Weblogs: Intelligent Agents

Multithreading Socket Confessions

Friday, May 23, 2003

I've run into a solid brick wall in regard to proxying requests. I have a working multithreaded server where each thread processes requests sequentially. The logic is neat and tidy, except for some reason Internet Explorer (the browser I've configured to use the proxy server) is very sluggish at sending requests - or should I say there seems to be a most definite pause before my server receives the next request from MSIE.

More than anything, its probably my lack of experience with multithreading and thread control, and socket programming that's largely to blame for my inability to solve this frustrating problem. There could be a number of factors that are causing this slowness:

So how do I resolve this? I can probably eliminate VAJ as the cause by running my application outside of it. Although I am logging to stdout at regular events, its possible that this may be delayed so it only looks like the problem is in the connection listener.
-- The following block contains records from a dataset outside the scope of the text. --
Relaxed structures: TiO2

In TiO2, one Ti atom in 8 was replaced by V or Pd. All runs used one cell of 24 atoms, in which the atoms and the lattice relaxed.

V substituting for Ti in TiO2 (Pnma), 1 in 8, spin-polarized, relaxed in PBE (GPAW):
24
Lattice="-5.9309 3.7447 0.0253 5.9309 3.7447 -0.0253 0.0385 -3.7447 -9.109" pbc="T T T"
O -2.665 0.936 -8.357
O 3.285 0.936 -8.429
Ti -2.886 -0.933 -7.877
Ti 3.045 -0.939 -7.903
O 1.54 -0.925 -6.951
O 1.54 2.798 -6.951
O -1.417 -0.961 -6.726
O -1.417 2.833 -6.726
Ti 0.089 -0.949 -5.784
Ti 0.089 2.821 -5.784
O 0.318 0.936 -5.291
O 0.347 4.681 -5.265
O -0.289 -0.927 -3.815
O -0.289 2.799 -3.815
Ti -0.041 0.936 -3.354
Ti -0.025 4.681 -3.287
O 1.459 0.936 -2.431
O 1.461 4.681 -2.339
O -1.554 0.936 -2.133
O -1.496 4.681 -2.14
Ti -3.016 4.681 -1.224
V 2.958 4.681 -1.236
O 2.679 2.81 -0.756
O -3.252 2.808 -0.731
Relaxed crystal structures

Ba3MnAsF5 (P4/nmm), relaxed in r2SCAN+U:
{"group": "P4/nmm", "origin": 2, "cell": {"a": 4.352, "c": 22.004}, "sites": [["Ba", "2c", 0.25, 0.25, 0.0708], ["Ba", "2c", 0.25, 0.25, 0.7875], ["Ba", "2c", 0.25, 0.25, 0.3518], ["Mn", "2b", 0.75, 0.25, 0.5], ["As", "2c", 0.25, 0.25, 0.5674], ["F", "2a", 0.75, 0.25, 0], ["F", "4f", 0.75, 0.25, 0.1416], ["F", "4f", 0.75, 0.25, 0.2827]]}

BaMnAsF (P4/nmm), relaxed in r2SCAN+U:
{"group": "P4/nmm", "origin": 2, "cell": {"a": 4.318, "c": 9.603}, "sites": [["Ba", "2c", 0.25, 0.25, 0.1584], ["Mn", "2b", 0.75, 0.25, 0.5], ["As", "2c", 0.25, 0.25, 0.6557], ["F", "2a", 0.75, 0.25, 0]]}

Ca3MnAsF5 (P4/nmm), relaxed in r2SCAN+U:
{"group": "P4/nmm", "origin": 2, "cell": {"a": 3.921, "c": 19.774}, "sites": [["Ca", "2c", 0.25, 0.25, 0.068], ["Ca", "2c", 0.25, 0.25, 0.7957], ["Ca", "2c", 0.25, 0.25, 0.3374], ["Mn", "2b", 0.75, 0.25, 0.5], ["As", "2c", 0.25, 0.25, 0.583], ["F", "2a", 0.75, 0.25, 0], ["F", "4f", 0.75, 0.25, 0.1361], ["F", "4f", 0.75, 0.25, 0.2716]]}

La2MnSiF4 (P4/nmm), relaxed in r2SCAN+U:
{"group": "P4/nmm", "origin": 2, "cell": {"a": 4.072, "c": 15.007}, "sites": [["La", "2c", 0.25, 0.25, 0.0979], ["La", "2c", 0.25, 0.25, 0.6957], ["Mn", "2b", 0.75, 0.25, 0.5], ["Si", "2c", 0.25, 0.25, 0.3949], ["F", "2a", 0.75, 0.25, 0], ["F", "4f", 0.75, 0.25, 0.2014], ["F", "2c", 0.25, 0.25, 0.904]]}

So it would be best for me to include a timestamp for each log entry and I can determine from that if the delay is where it seems to be.
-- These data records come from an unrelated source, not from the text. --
Relaxed structures: CdZnS2

The amount of In in CdZnS2 was varied, by putting it in place of one Cd atom in cells of 32 and 16 atoms. In each cell the atoms and the lattice relaxed.

In substituting for Cd in CdZnS2 (P-4m2), 12.5% In, relaxed in r2SCAN (VASP):
{"group": "I-42m", "cell": {"a": 11.24, "c": 11.46}, "sites": [["Cd", "2a", 0, 0, 0], ["Cd", "4c", 0, 0.5, 0], ["Cd", "8i", 0.2488, 0.2488, 0.9992], ["In", "2b", 0, 0, 0.5], ["S", "8i", 0.1249, 0.1249, 0.1384], ["S", "8i", 0.1256, 0.1256, 0.6389], ["S", "16j", 0.1248, 0.3749, 0.8619], ["Zn", "16j", 0.0017, 0.2517, 0.2487]]}

In substituting for Cd in CdZnS2 (P-4m2), 12.5% In, relaxed in PBE (VASP):
{"group": "I-42m", "cell": {"a": 11.369, "c": 11.539}, "sites": [["Cd", "2a", 0, 0, 0], ["Cd", "4c", 0, 0.5, 0], ["Cd", "8i", 0.2487, 0.2487, 0.9989], ["In", "2b", 0, 0, 0.5], ["S", "8i", 0.1249, 0.1249, 0.1379], ["S", "8i", 0.1251, 0.1251, 0.6378], ["S", "16j", 0.1246, 0.3747, 0.8622], ["Zn", "16j", 0.002, 0.2516, 0.2488]]}

In substituting for Cd in CdZnS2 (P-4m2), 25% In, relaxed in r2SCAN (VASP):
{"group": "I-4m2", "cell": {"a": 7.954, "c": 11.566}, "sites": [["Cd", "2b", 0, 0, 0.5], ["Cd", "4f", 0, 0.5, 0.001], ["In", "2a", 0, 0, 0], ["S", "8i", 0, 0.2498, 0.3619], ["S", "8i", 0, 0.2548, 0.8591], ["Zn", "8h", 0.249, 0.251, 0.25]]}

In substituting for Cd in CdZnS2 (P-4m2), 25% In, relaxed in PBE (VASP):
{"group": "I-4m2", "cell": {"a": 8.05, "c": 11.631}, "sites": [["Cd", "2b", 0, 0, 0.5], ["Cd", "4f", 0, 0.5, 0.0011], ["In", "2a", 0, 0, 0], ["S", "8i", 0, 0.2498, 0.3624], ["S", "8i", 0, 0.2543, 0.8599], ["Zn", "8h", 0.2486, 0.2514, 0.25]]}

Relaxed crystal structures

HoPdAs (Pnma), relaxed in r2SCAN:
{"group": "Pnma", "cell": {"a": 7.026, "b": 4.094, "c": 7.89}, "sites": [["Ho", "4c", 0.0327, 0.25, 0.1924], ["Pd", "4c", 0.1422, 0.25, 0.563], ["As", "4c", 0.2454, 0.25, 0.8796]]}

YAsS (Pnma), relaxed in r2SCAN:
{"group": "Pnma", "cell": {"a": 7.061, "b": 3.77, "c": 9.527}, "sites": [["Y", "4c", 0.2062, 0.25, 0.3385], ["S", "4c", 0.0843, 0.25, 0.6593], ["As", "4c", 0.1019, 0.25, 0.0404]]}

ScAsS (Cmcm), relaxed in r2SCAN:
{"group": "Cmcm", "cell": {"a": 3.608, "b": 18.117, "c": 3.708}, "sites": [["Sc", "4c", 0, 0.1599, 0.25], ["As", "4c", 0, 0.5426, 0.25], ["S", "4c", 0, 0.3109, 0.25]]}

LiCaAs (P4/nmm), relaxed in r2SCAN:
{"group": "P4/nmm", "origin": 2, "cell": {"a": 4.243, "c": 6.901}, "sites": [["Li", "2a", 0.75, 0.25, 0], ["Ca", "2c", 0.25, 0.25, 0.6683], ["As", "2c", 0.25, 0.25, 0.2331]]}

As for the threading, I'm going to have to find better resources. I've winged through threading without actually understanding it, and without an idea of how time-slices are managed. I'm guessing (hoping) that time is allocated evenly through threads by default, and this may not be the case.

One practical solution is to use someone else's proxy server, like Surfboard. Had a brief glance at that and although it is written completely in java, its using a shell script for start-up, which means it may not be all that trivial to run under windows, especially when it comes to the location of the default configuration file.

Or maybe Java is just too slow for what I need or expect.